# Task to complete
Somewhere in the records below is a line containing "Sc3S4, I4/mmm, r²SCAN+rVV10, -, 0.00". Copy that line and everything after it through the end, unchanged.
#### Material for the task ####
Calculated properties

[r2SCAN] Zr24O7N20 [P-31m, #162]: shear modulus μ = 95 GPa, elastic modulus (E) = 233 GPa
[r2SCAN] potarite (PdHg): shear modulus μ = 37 GPa, elastic modulus (E) = 100 GPa
[r2SCAN+U+rVV10] CaNi3O7 [R-3, #148]: shear modulus μ = 52 GPa, elastic modulus (E) = 135 GPa
[r2SCAN+rVV10] CuGeAsTe [P2/m, #10]: shear modulus μ = 20 GPa, elastic modulus (E) = 53 GPa
[r2SCAN+U] delafossite CuCoO2, ISPIN = 1: shear modulus μ = 74.4 GPa, elastic modulus (E) = 199 GPa
[r2SCAN] Na3Pd13Si2 [P4/mmm, #123]: shear modulus μ = 41 GPa, elastic modulus (E) = 111 GPa
[r2SCAN] Mg3Ni2 [Cmmm, #65]: shear modulus μ = 28 GPa, elastic modulus (E) = 73 GPa
[r2SCAN] Hf2Ni2InSb [I-42d, #122]: shear modulus μ = 83 GPa, elastic modulus (E) = 206 GPa
[r2SCAN] Li3Ca2PN4 [P21]: shear modulus μ = 60 GPa, elastic modulus (E) = 145 GPa
[r2SCAN] Mg5Co2Ti7N14 [C2/m, #12]: shear modulus μ = 151 GPa, elastic modulus (E) = 368 GPa
[r2SCAN] BeGeB2N4 [I-4]: shear modulus μ = 241 GPa, elastic modulus (E) = 567 GPa
[r2SCAN] CaSe (calcium selenide) [R-3m, #166]: shear modulus μ = 34 GPa, elastic modulus (E) = 84 GPa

MACE-MPA-0 (machine-learned potential) gives monoclinic HgMg5O6 (space group C2/m) a lowest optical phonon at the zone centre (negative if imaginary) of 102.0 cm⁻¹. LDA gives trigonal H6K2LiMn (space group P-3m1) a lowest optical phonon at the zone centre (negative if imaginary) of 84.40 cm⁻¹.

With rev-vdW-DF2, we obtain for Ir(acac)(CO)(ads) on Ir(111) (acac: acetylacetonate) a d_min(Ir_ads-Ir_surf) of 2.52 Å, a shortest adsorbate-to-substrate C–Ir bond distance of 2.00 Å, a largest C-C bond length inside the adsorbate of 1.50 Å, a r_max(Ir–O), adsorbate-internal bonds of 2.08 Å, a r_max(C–O), adsorbate-internal bonds of 1.31 Å and a d(Ir–C) in the adsorbate of 2.01 Å.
DFT results

Calculations on the reaction SiH2CH3* → SiH(CH3)* + H* (decomposition of an adsorbed fragment; the group's H moves to a surface Ge atom that is three or more bonds from its site, and its Si atom bonds to a surface Ge atom that is two bonds from its site) at the two atoms of one dimer (Ge-SiH2CH3 and Ge-H) on otherwise bare Si(001)-2×1 with a single-atomic-layer Ge termination (cell cross-section 2.36 nm² parallel to the surface) with rev-vdW-DF2//r²SCAN+rVV10 (remark: r2SCAN+rVV10 missed its lab check on barriers; a state with two lone dangling bonds may have a lower, spin-polarized form; the saddle may be that of another motion) yield an activation energy Ea of 1.41 eV and an energy barrier of the reverse step of 0.96 eV.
Computed values

formula  symmetry  system  functional  remark  result  experiment
K<sub>5</sub>CuO<sub>2</sub>Te  P4/mmm, no. 123  -  DFT-r2SCAN  -  lowest ω<sub>opt</sub>(Γ) (< 0 if imaginary) 70.96 1/cm; κ<sub>l</sub>,avg (300 K) 1.690 W m-1 K-1; 300 K lattice thermal conductivity (LTC) transverse to the c axis 1.755 W m-1 K-1; lattice thermal conductivity parallel to c (300 K) 1.559 W m-1 K-1; isotopically pure lattice thermal conductivity κ<sub>pure</sub> at 300 K, averaged over x, y and z 1.701 W m-1 K-1  -
FrAuSe  Cmcm  on the lattice of FrAuS  r2SCAN+D3(BJ)-ATM  without LO-TO splitting  ω<sub>max</sub>(Γ) 250 1/cm  -
3R-AgInO<sub>2</sub>  -  -1% [11-20] uniaxial strain  DFT-r2SCAN  -  lowest ω<sub>opt</sub>(Γ) (< 0 if imaginary) 80.22 1/cm  -
RbLaPbF<sub>6</sub> (rubidium lanthanum lead fluoride)  P3, no. 143  -  DFT-r2SCAN  -  calculated bandgap energy 5.70 eV  -
ZnPbAs<sub>2</sub> (zinc lead arsenide)  R3m, no. 160  -  DFT-r2SCAN  -  formation enthalpy -0.10 eV per atom  -
Ag2CdGeSe2Te2  C2  -1% uniaxial strain along [010]  DFT-r2SCAN  -  longest Te–neighbour distance in the first coordination sphere 2.853 Å; mean transverse normal strain 0.416 %  -
NbTiMn4  F-43m  -  WC  -  calculated bandgap energy 0.00 eV  -
Li<sub>2</sub>SnO<sub>3</sub> (lithium tin oxide)  Cmmm, no. 65  -1.2% [100] uniaxial strain  DFT-HSE06  -  longest O–neighbour distance in the first coordination sphere 2.170 Å; mean transverse normal strain 0.374 %  -
intermetallic Ba<sub>3</sub>La  Cmmm, no. 65  -  DFT-r2SCAN  -  formation enthalpy 0.13 eV per atom  -
Ba3Lu4O9  R3  -  WC  -  calculated minimum direct energy gap 3.377 eV  band gap 5.64 eV (powder, diffuse reflectance)
intermetallic CuIn  P6/mmm, no. 191  -  DFT-HSE06  -  V/N 18.8 Å^3/atom  -
intermetallic Mg<sub>2</sub>ZrCu  I4/mmm, no. 139  -  PET-OMat-S (machine-learned potential)  -  lowest ω<sub>opt</sub>(Γ) (< 0 if imaginary) 68.74 1/cm  -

Calculated properties

| crystal | symmetry | system | method | result |
|---|---|---|---|---|
| tetragonal HfGaAl | P4/nmm | (001) facet, 7.0 Å film | MVS | work function Φ 3.99 eV |
| tetragonal Ta<sub>5</sub>Ga<sub>3</sub> | I4/mcm | - | r2SCAN+SOC | density of states within about 0.4 eV of the Fermi energy 0.555 states/eV per atom |
| SnSi4 | Cm | Ge substituting for Si (site 2 of 5), 1 in 24 | DFT (r2SCAN) | substitution energy 0.01 eV |
| Zr8Bi | I4/mmm | (001) surface, 4.2 Å film | DFT (r2SCAN) | average nearest-neighbour interatomic distance 2.991 Å; film thickness t from the outermost nuclear positions 2.894 Å; shortest interatomic contact 2.931 Å |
{"compound": "monoclinic GaAlInB2N5", "space_group": "Cm", "method": "MACE-MPA-0 (machine-learned potential)", "remark": "doubtful: the cell and its end members may not have kept one structure", "mixing enthalpy with respect to Cm GaAl2B2N5 and Cm GaIn2B2N5 [meV per atom]": 23.29}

r2SCAN run on Co1 Sc3 (P212121, #19) finished: E_form = -0.13 eV per atom
r2SCAN+rVV10 run on Fe1 I1 Th1 (P-3m1, #164) finished: E_form = -0.64 eV per atom
r2SCAN run on La3 Ni2 Pt6 Rh1 (R-3m, #166) finished: E_form = -0.89 eV per atom
r2SCAN run on Hg2(CN2)Cl2 (P21/c) finished: E_form = -0.11 eV per atom
r2SCAN+rVV10 run on Rb3Sb2Br9 (P21/c) finished: E_form = -1.29 eV per atom
r2SCAN run on Pd1 Si2 Sr2 (C2/m, #12) finished: E_form = -0.64 eV per atom
r2SCAN run on SnSbO4 (Cmmm) finished: E_form = -1.57 eV per atom
r2SCAN+U run on Ac2 Co1 O6 Sc1 (C2/m, #12) finished: E_form = -3.24 eV per atom
r2SCAN+U run on Cu3 F8 Ga1 (P21, #4) finished: E_form = -2.08 eV per atom
r2SCAN run on K2NaZnH5 (I4/mcm) finished: E_form = -0.26 eV per atom
r2SCAN+rVV10 run on Ge1 K2 S2 Se1 (P-1, #2) finished: E_form = -1.08 eV per atom
r2SCAN+rVV10 run on Cs2 Dy1 Se4 Tm1 (P2/m, #10) finished: E_form = -2.04 eV per atom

{"formula": "Ta2PtAg3", "sg": "R-3m", "xc": "r2SCAN", "volume [Å³/atom]": 17}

First-principles data

MgIn2Se4 [I-42m] was studied in GW (G₀W₀@HSE06), where its calculated band gap equals 2.42 eV.
GaRh₂B₂ [#139] was studied in DFT (LDA), where its calculated band gap equals 0.00 eV.
Within hybrid DFT (HSE06), NbMo4Pt2Cu [P-4m2] is found to have a calculated band gap of 0.00 eV.
Ti₂MgB₆ [#191] was studied in PBEsol+DMFT, where its calculated band gap equals 0.00 eV.
Ta₂Hf [#189] was studied in DFT (LDA), where its calculated band gap equals 0.00 eV.
Al₅PAsSb₃ [#160] was studied in r2SCAN+D4, where its calculated band gap equals 0.78 eV.
Within GW (G₀W₀@PBEsol), NaCl-type NaBr (at p = 3 GPa) is found to have a calculated band gap of 7.03 eV. When NaBr (Fm-3m) at ambient pressure is measured, the band gap is 7.4 eV.
RbScTe2 [P63/mmc] was studied in rSCAN, where its calculated band gap equals 1.19 eV.
SnCuF₆ [#2] (uniaxial strain ∥ [010]: -4.5%) was studied in DFT (r2SCAN), where its calculated band gap equals 1.05 eV.
InPtZrLi [#216] was studied in HLE16, where its calculated band gap equals 0.71 eV.
Within RS-DDH, RbAg3Te2 [P-3m1] (+1.6% biaxial strain in the (0001) plane) is found to have a calculated band gap of 2.85 eV.
Be₂Cd₂S₃Se [#38] (at p = 7.5 GPa) was studied in CAM-B3LYP, where its calculated band gap equals 5.52 eV.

Calculated properties

crystal; space group; case; functional; remark; result; expt.
Mo2Se3Te; P3m1; -; GW (G0W0@PBE); doubtful; theoretical electronic band gap 0.96 eV; Mo2Se3Te (alloy, P63/mmc): optical gap 1.42 eV (1 layer, photoluminescence peak)
ordered Zr₀.₅Ti₀.₅S₂; P3̄m1, No. 164; -; PBE+D3(BJ); -; V/N 19.9 Å³/atom; -
Ba₂CsAsBr₂; P6̄m2, No. 187; (0001) biaxial strain, ε∥ = +1.5%, ε⊥ = 0; HSE; -; theoretical electronic band gap 1.50 eV; -
AuPd; R3̄m, No. 166; under biaxial strain of -0.5% in the (0001) plane; PET-OMAD-S (machine-learned potential); -; "elastic strain energy 0.614 meV atom⁻¹; mean biaxial stress (tension positive) -1.269 GPa"; -
SnPbI₄; R3̄m, No. 166; under biaxial strain of +0.5% in the (0001) plane; rev-vdW-DF2; -; "a-axis lattice constant 4.549 Å; c-axis length 42.06 Å; ρ 5.509 g cm⁻³; mean nearest-neighbour distance 3.230 Å; shortest bond length from Sn to its first coordination sphere 3.212 Å; longest Sn bond length in the first coordination shell 3.212 Å"; -
cubic double perovskite NbYBa₂O₆; -; under biaxial strain of -1% in the (111) plane; GGA-PBEsol; -; static dielectric constant ε0 74.5; unstrained NbYBa2O6 (Fm-3m): static permittivity 29 (ceramic, 300 K, at 4.9 GHz)
AlGa₂As₃; P3m1, No. 156; uniaxial strain ε = +2% along [112̄0]; GFN1-xTB (tight binding); -; "elastic strain energy 2.005 meV atom⁻¹; uniaxial stress (+ tensile, − compressive) 1.382 GPa"; -
ordered PdSe₀.₅Te₀.₅; P6̄m2, No. 187; under biaxial strain of -1% in the (0001) plane; GGA-PBE; -; perpendicular strain ε⊥ along the (0001) normal 1.123 %; -
PtSn₂S₅Se; P3m1, No. 156; -; HSE06@PBE; -; theoretical direct gap Eg,dir 2.013 eV; -
PrLaNi5Ga; Cmcm; -; GGA-PBE; -; "a-axis lattice constant 4.075 Å; lattice constant b 15.60 Å; c-axis length 8.696 Å"; -
MoTaS₄; Cm, No. 8; under biaxial strain of -1.5% in the (100) plane; PW91; -; theoretical electronic band gap 0.00 eV; -
SnGe₂Se₂Te; P3m1, No. 156; uniaxial strain ε = +0.75% along [112̄0]; GGA-PBE; -; ⟨ε⊥⟩ -0.249 %; -
NiCdO₂; R3̄m, No. 166; -; DFT-LDA; -; net magnetic moment μ 0.49 Bohr magnetons per atom; -
ordered Ba₀.₅Sr₀.₅HfO₃; Amm2, No. 38; -; MACE-MPA-0 (machine-learned potential); -; V/N 14.5 Å³/atom; -
LiCo2GaO4; C2/m; +3% biaxial strain in the (001) plane; r²SCAN; doubtful: the gap is so narrow that the bands may be crossed or inverted; theoretical electronic band gap 0.03 eV; -
ordered Ge₀.₄Si₀.₆C; P3m1, No. 156; (0001) biaxial strain, ε∥ = +3%, ε⊥ = 0; GGA-PBE; -; "mean nearest-neighbour distance 1.944 Å; shortest bond length from Ge to its first coordination sphere 1.995 Å; longest Ge bond length in the first coordination shell 2.024 Å"; -
MoCo2B4; Immm; +3% biaxial strain in the (010) plane; PET-MAD-S 1.6 (machine-learned potential); -; V/N 8.4 Å³/atom; unstrained MoCo2B4 (Immm): volume 8.34 Å³/atom (diffraction)
TiHgO₂Cl₂; Pmm2, No. 25; -; MS2; doubtful: it includes the strain energy of another functional's geometry; E_f -1.65 eV/atom; -
LuCdKH₆; P3m1, No. 156; -; GGA-PBEsol; without LO-TO splitting; highest phonon wavenumber at q = 0 (without LO–TO splitting) 1434 cm⁻¹; -
Mn₂SiO₄; Fd3̄m, No. 227; in the unit cell of Co₂SiO₄; GGA-PBEsol; doubtful; "density of states within about 0.4 eV of the Fermi energy 0.413 states/eV per atom; spin polarization P close to the Fermi level 51.67 %"; -
ordered Ba₀.₅Ca₀.₅MnBi₂; P4mm, No. 99; under biaxial strain of -1% in the (100) plane; GGA-PBEsol; not the ground state; theoretical electronic band gap 0.00 eV; -
SnGe5Se2Te4; Cm; -2% uniaxial strain along [001]; PET-OMat-S (machine-learned potential); -; "elastic strain energy 2.545 meV atom⁻¹; uniaxial stress (+ tensile, − compressive) -1.552 GPa"; -
PbCl2-type BaI₂; -; under biaxial strain of +1.5% in the (001) plane; MACE-MPA-0 (machine-learned potential); -; V/N 45.1 Å³/atom; unstrained BaI2 (Pnma): volume 42.18 Å³/atom (diffraction)
In₃Y; Pm3̄m, No. 221; in the unit cell of YTl₃; r²SCAN; doubtful; average Fermi velocity 7.159 10⁵ m/s; -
First-principles data

Crystal, Symmetry, Case, Method, Remark, Result
stannite Cu2HgSnSe4, I-42m, "Re substituting for Sn, 1 in 4", r2SCAN0, "doubtful: the moment doesn't fit the electron count, so bands are partly filled on this k-mesh", calculated gap between filled and empty levels 0.000 eV; net spin moment of the cell 1.25 μB; largest spin moment on one atom 0.824 μB
Ru2Cl5I, Amm2, "neutral Cl vacancy (site 2 of 3), 32-atom cell", r2SCAN+D3(BJ), -, mean outward shift of the defect site's first shell of neighbours 0.080 Å; largest shift of a host atom 0.135 Å
TaFeGe, P6_3mc, "(11-20) face, 6.1 Å film", HSE06, doubtful: it includes the strain energy of another functional's geometry, surface energy 1.73 J/m2
In3Ga2AlP4Sb2, Cm, -, PBEsol, -, energy of mixing from In5AlP4Sb2 and Ga5AlP4Sb2 in the Cm structure 21.91 meV/atom
Ir3PtB8, Fmm2, -, PET-OMAD-S (machine-learned potential), -, formation energy -0.07 eV/atom
MgAuCu2, I4/mmm, -, HSE06, doubtful: it includes the strain energy of another functional's geometry, formation energy -0.24 eV/atom
Mn4NiPd5Cu2, I4/mmm, -, PBEsol+DMFT, -, largest lasting moment of a d shell in the paramagnet 3.962 μB; largest instantaneous moment of a d shell 4.047 μB
MgRhNiIn, F-43m, "(110) face, 8.8 Å film", BLYP, doubtful: it includes the strain energy of another functional's geometry, surface energy 0.69 J/m2
ordered SrPt2Ga0.5Al1.5, C222, "K at the Sr position, 1 in 6", HSE06, doubtful: it includes the strain energy of another functional's geometry, substitution energy 1.86 eV
Y6As3TeS2, C2/m, "neutral Te-on-As antisite (site 1 of 2), 36-atom cell", r²SCAN, -, mean outward shift of the defect site's first shell of neighbours 0.149 Å; largest shift of a host atom 0.166 Å
Cs3AuGe4, Pmmn, "(100) face, 10.7 Å film", r2SCAN+D3(BJ)-ATM, -, surface energy 0.38 J/m2
Ba2UMnS4O2, I4/mmm, -, r²SCAN, -, largest spin moment on one atom 4.371 μB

- AlY$_{3}$N$_{2}$ [No. 194]: DFT (r2SCAN) modulus of elasticity in shear 73 GPa, modulus of elasticity in tension 180 GPa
Calculated properties

hybrid DFT (HSE06) predicts that HAsO₃ in C2/c, monoclinic has a computed lowest direct bandgap of 5.32 eV.
DFT (r2SCAN) gives TaNa₃F₈ in C2/c, monoclinic a computed lowest direct bandgap of 5.69 eV.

Calculated properties

| Compound | Symmetry | Case | Functional | Minimum optical phonon frequency ω_min at the Γ point (imaginary modes negative) [cm⁻¹] |
|---|---|---|---|---|
| stannite Cu2MnSnS4 | #121 | +1% isotropic strain within the (110) plane | PBEsol | 72.61 |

Q: What does HSE12 give for Co8BC3 (C2/m) (spins alternating (010) planes) (remark: doubtful)?
A: The total magnetic moment per atom is 0.0 μB per atom.

Task: estimate the PBEsol+SOC result for Mg2GdPd (I4/mmm).
Answer: total magnetic moment per atom 0.0 μB per atom

Task: estimate the r²SCAN result for MnPt7 (I4/mmm).
Answer: total magnetic moment per atom 0.6 μB per atom

Task: estimate the r²SCAN result for Ti2Co3Al (P4/mmm) (-2.25% biaxial strain in the (001) plane) (remark: doubtful).
Answer: total magnetic moment per atom 0.4 μB per atom

Q: What does r²SCAN give for Mn3Ni5 (Cmmm) (+2% [010] uniaxial strain, lateral dimensions fixed)?
A: The total magnetic moment per atom is 1.8 μB per atom.

Q: What does HSE give for FeCoPd4Ni5 (Cm) ((001) biaxial strain, ε∥ = +3%, ε⊥ = 0)?
A: The total magnetic moment per atom is 1.0 μB per atom.

Task: estimate the BEEF-vdW result for CrInAl2 (I4/mmm).
Answer: total magnetic moment per atom 0.0 μB per atom

Q: What does r²SCAN give for CoNi7B4 (Amm2) (+1% uniaxial deformation along [001])?
A: The total magnetic moment per atom is 0.1 μB per atom.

DFT results

Within B3LYP-D4/C-PCM, the second intermediate in the aqueous cleavage of the Ti-N bond of Ti(OH)3-NHTi(OH)3 (a cluster model of the oxidised surface of a nitride of Ti) by HF2⁻ (3 further explicit waters, etchant at 1 mol/L, a path on which the metal first binds the new group; at this point: with the bond whole and a new group other than water on the metal) is found to have a distance between the central Ti and the leaving N of 2.144 Å.
An In atom (bonded to 5 O; 3.60 Å from the defect) at an O vacancy holding two H (charge +2; as one H on metal and a hydroxyl; the missing O was bonded to 2 Ga and 1 Zn; nearest metals Ga at 1.9 Å, Ga at 1.9 Å, Zn at 2.6 Å, In at 3.6 Å and Ga at 3.8 Å) in InGaZnO4 in a low-density amorphous state at 5.24 g/cm³ was studied in r²SCAN (remark: not checked against measurements; a learned potential made the glass; without the cell's charged background, about 0.2 eV higher per unit of positive charge; with the core hole its sign may differ), where its initial-state chemical shift of the In 1s binding energy from its mean in the defect-free film equals 0.10 eV and its In 1s binding energy shift without final-state effects, relative to the same atom in the absence of the defect equals -0.23 eV.
An O atom (bonded to 2 In and 1 Ga at 1.87 to 2.14 Å) in amorphous In-Ga-Zn oxide (In:Ga:Zn = 2:3:1) (defect-free, quenched sample 2) was studied in LAK on r2SCAN geometries (remark: such values missed their lab check; a learned potential made the glass), where its oxygen-17 quadrupolar coupling C_Q equals -3.97 MHz.
polar o-Hf0.5Zr0.5O2 with 6.25% of the cations replaced by Ce ((001) film, -3% biaxial strain, one Hf15Zr15Ce2O64 SQS) was studied in r²SCAN (remark: not checked against measurements), where its direction-averaged clamped-strain static permittivity equals 22.6, its static relative permittivity ε_r along the film normal at constant strain equals 25.0, its orientationally averaged ε_∞ equals 5.03, its long-axis (a) static dielectric constant, strain-clamped equals 19.6, its low-frequency dielectric constant along [010], clamped cell equals 23.1 and its static relative permittivity ε_r along the polar c-axis at constant strain equals 25.0.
Computed values

Formula, Symmetry, Method, Remark, Magnetic moment [μB/atom]
HgZnAsBr, "Pna21, No. 33", r²SCAN, -, 0.00
terbium chromate(V), "I41/amd, No. 141", r²SCAN+rVV10, 4f moments left out, 0.17
LiMgCdInTe4, "I-4, No. 82", HSE, -, 0.00
Sr2LaTi3O9, "P-3c1, No. 165", r²SCAN, -, 0.00
BeZn8As6, "P21, No. 4", r²SCAN, -, 0.00
Sc2HfN3, "P-3m1, No. 164", r²SCAN, -, 0.00
InMo(BO3)2, "R-3, No. 148", r²SCAN+U, -, 0.00
BaAu2O2, "I41/amd, No. 141", r²SCAN, -, 0.00
BaGa2O4, P63, r²SCAN, -, 0.00
Sc3S4, I4/mmm, r²SCAN+rVV10, -, 0.00
Na3C4S, P3m1, r²SCAN+rVV10, -, 0.00
TaNiIr, Pnma, r²SCAN, -, 0.00
Na7SrMgPd, P4mm, r²SCAN, -, 0.00
Hf2TiS6, "C2/m, No. 12", rev-vdW-DF2, -, 0.00
Ba2SrTe3, Immm, r²SCAN, -, 0.00
Tl3Sc3Te2Se4, "C2/m, No. 12", r²SCAN, -, 0.00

With CCSD(T)//ωB97X-D3(BJ), we obtain for the abstraction reaction Al(CH3)2Cl + OH → Al(CH2)(CH3)Cl + H2O in the gas phase a reaction enthalpy at 298 K of -83.7 kJ/mol.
####
# Solved problem
Sc3S4, I4/mmm, r²SCAN+rVV10, -, 0.00
Na3C4S, P3m1, r²SCAN+rVV10, -, 0.00
TaNiIr, Pnma, r²SCAN, -, 0.00
Na7SrMgPd, P4mm, r²SCAN, -, 0.00
Hf2TiS6, "C2/m, No. 12", rev-vdW-DF2, -, 0.00
Ba2SrTe3, Immm, r²SCAN, -, 0.00
Tl3Sc3Te2Se4, "C2/m, No. 12", r²SCAN, -, 0.00

With CCSD(T)//ωB97X-D3(BJ), we obtain for the abstraction reaction Al(CH3)2Cl + OH → Al(CH2)(CH3)Cl + H2O in the gas phase a reaction enthalpy at 298 K of -83.7 kJ/mol.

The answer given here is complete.